28 Nov Continuous Improvement and Being Anti-Fragile in DevOps
Continuous improvement is better than delayed perfection” – Mark Twain
Let me just start by saying it’s becoming increasingly more apparent year after year how beneficial it is for organizations to adopt DevOps practices. This years State of DevOps Report by Puppet has some incredible statistics on DevOps high performers, such as:
- 46 times more frequent code deployments
- 440 times faster lead time from commit to deploy
- 96 times faster mean time to recover from downtime
- 5 times lower change failure rate
One of the statistics I want to focus on now though is the 96 times faster mean time to recover from downtime. Everyone knows downtime is death. So how do high performing DevOps organizations recover so much faster? One of the driving factors is Continuous Improvement, and more importantly, being Anti-Fragile. For those of you that have never heard of the term Anti-Fragile (since it’s not a software specific term), the basic idea is that since failure is inevitable, it’s important to set your team up to be able to absorb the failure, recover quickly and then learn from it. Most successful organizations will say that if you aren’t failing every now and then, you aren’t trying hard enough.
With DevOps, failure isn’t always a negative thing, it’s a learning experience. High performing teams assume things are going to hit the fan here and there, so they build for fast detection and rapid recovery. That’s the key to this and where Continuous Improvement comes in. For an excellent deep dive into this, I suggest you read up on Netflix’s Chaos Monkey. Here is a question for you. During your Postmortems, do your failures result in a bunch of finger pointing? If so, you’re doing it wrong. This is a crucial time to discuss as a functioning team, where your processes fell down, and then how to strengthen them moving forward. Like Atlassian tends to say, Continuous Improvement and failure go hand in hand.
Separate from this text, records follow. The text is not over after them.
Computed values

With HSE06+D3, we obtain for tetragonal CHN a lattice constant a of 4.424 angstrom, a c of 4.251 angstrom, a mass density of 1.079 g cm⁻³, an average nearest-neighbor distance of 1.105 angstrom, a shortest center-to-vertex distance in the H coordination polyhedron of 1.083 angstrom and a maximum distance from H to its first-shell neighbors of 1.083 angstrom. Experiment gives it a = 4.63, c = 4.34 Å (phase I (tetragonal, high-temperature), diffraction).

Calculations on HgInAs (C2/m, no. 12) (uniaxial [001] strain of +1.2%) with PBEsol yield a lattice constant a of 5.846 angstrom, a unit cell dimension b of 5.715 angstrom, a c of 8.977 angstrom, a mass density of 9.191 g cm⁻³, an average nearest-neighbor distance of 2.790 angstrom and a shortest center-to-vertex distance in the As coordination polyhedron of 2.601 angstrom.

DFT results

1. Co2PdGa3 (P4/mmm): DFT (r2SCAN) R at λ = 450 nm 42 %, R at λ = 550 nm 41 %, R at λ = 633 nm 42 %, R at λ = 650 nm 42 %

Computed values

1. Li4RhSnO6 in C2: DFT-r2SCAN number of electrons in occupied 2p states per O atom 5.1, mean energy of the filled oxygen 2p states measured from the valence band edge -3.20 eV
2. La11Ni4Ag9 in Cmmm: DFT-r2SCAN number of electrons in occupied 4d states per Ag atom 9.7, centre of gravity of the occupied Ag 4d states with respect to the Fermi energy -5.01 eV
3. NH4Fe(HAsO4)2 in P-1: r2SCAN+U number of electrons in occupied 4s states per As atom 0.5, mean energy of the filled arsenic 4s states measured from the valence band edge -9.33 eV, number of electrons in occupied 4p states per As atom 1.2, mean energy of the filled arsenic 4p states measured from the valence band edge -5.27 eV, number of electrons in occupied 2p states per O atom 5.0, mean energy of the filled oxygen 2p states measured from the valence band edge -3.03 eV
4. Zr4IrPd3 in Pm: DFT-r2SCAN number of electrons in occupied 4d states per Zr atom 2.9, centre of gravity of the occupied Zr 4d states with respect to the Fermi energy -2.45 eV, number of electrons in occupied 5d states per Ir atom 8.0, centre of gravity of the occupied Ir 5d states with respect to the Fermi energy -3.22 eV, number of electrons in occupied 4d states per Pd atom 9.2, centre of gravity of the occupied Pd 4d states with respect to the Fermi energy -3.95 eV
5. C12H13N5O2S in P-1: r2SCAN+rVV10 number of electrons in occupied 2p states per C atom 2.6, mean energy of the filled carbon 2p states measured from the valence band edge -5.00 eV, number of electrons in occupied 1s states per H atom 0.7, mean energy of the filled hydrogen 1s states measured from the valence band edge -5.91 eV, number of electrons in occupied 2p states per O atom 4.5, mean energy of the filled oxygen 2p states measured from the valence band edge -4.45 eV
6. La2Rh4Sn3 in Cmce: DFT-r2SCAN number of electrons in occupied 5d states per La atom 2.1, centre of gravity of the occupied La 5d states with respect to the Fermi energy -2.76 eV, number of electrons in occupied 4f states per La atom 0.2, centre of gravity of the occupied La 4f states with respect to the Fermi energy -1.98 eV, number of electrons in occupied 4d states per Rh atom 8.4, centre of gravity of the occupied Rh 4d states with respect to the Fermi energy -2.49 eV
7. V5Co8 in R-3m: DFT-r2SCAN number of electrons in occupied 3d states per V atom 4.0, centre of gravity of the occupied V 3d states with respect to the Fermi energy -2.07 eV, number of electrons in occupied 3d states per Co atom 7.8, centre of gravity of the occupied Co 3d states with respect to the Fermi energy -2.77 eV
8. CrMn2Ru3 in C2/c: DFT-r2SCAN number of electrons in occupied 3d states per Cr atom 5.0, centre of gravity of the occupied Cr 3d states with respect to the Fermi energy -1.99 eV, number of electrons in occupied 3d states per Mn atom 5.6, centre of gravity of the occupied Mn 3d states with respect to the Fermi energy -2.93 eV, number of electrons in occupied 4d states per Ru atom 7.4, centre of gravity of the occupied Ru 4d states with respect to the Fermi energy -2.80 eV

In order to understand if your Continuous Improvement efforts are actually working though, you need data. One of the biggest issues with data though is that since there are tools that measure just about every single kind of data you would ever need, teams don’t tend to focus on the data they actually should. Simply put, just because you can measure something, doesn’t mean you should.
So what data should you start with? Atlassian suggests you go back to agile development and collect the basics, such as:
- How often do recurring bugs or failures happen?
- How long did it take to go from development to deployment?
- How long does it take to recover after a system failure?
- How many people are using your product right now?
- How many users did you gain/lose this week?
By starting with these measurements, you can easily tell whether your Continuous Improvement efforts are working or not and how Anti-Fragile your team is becoming. Once you have mastered those data points and built a solid foundation, then you can dive deeper into your measurements, fine-tune your anti-fragile team with continuous improvement and be one step closer to a high performing DevOps organization.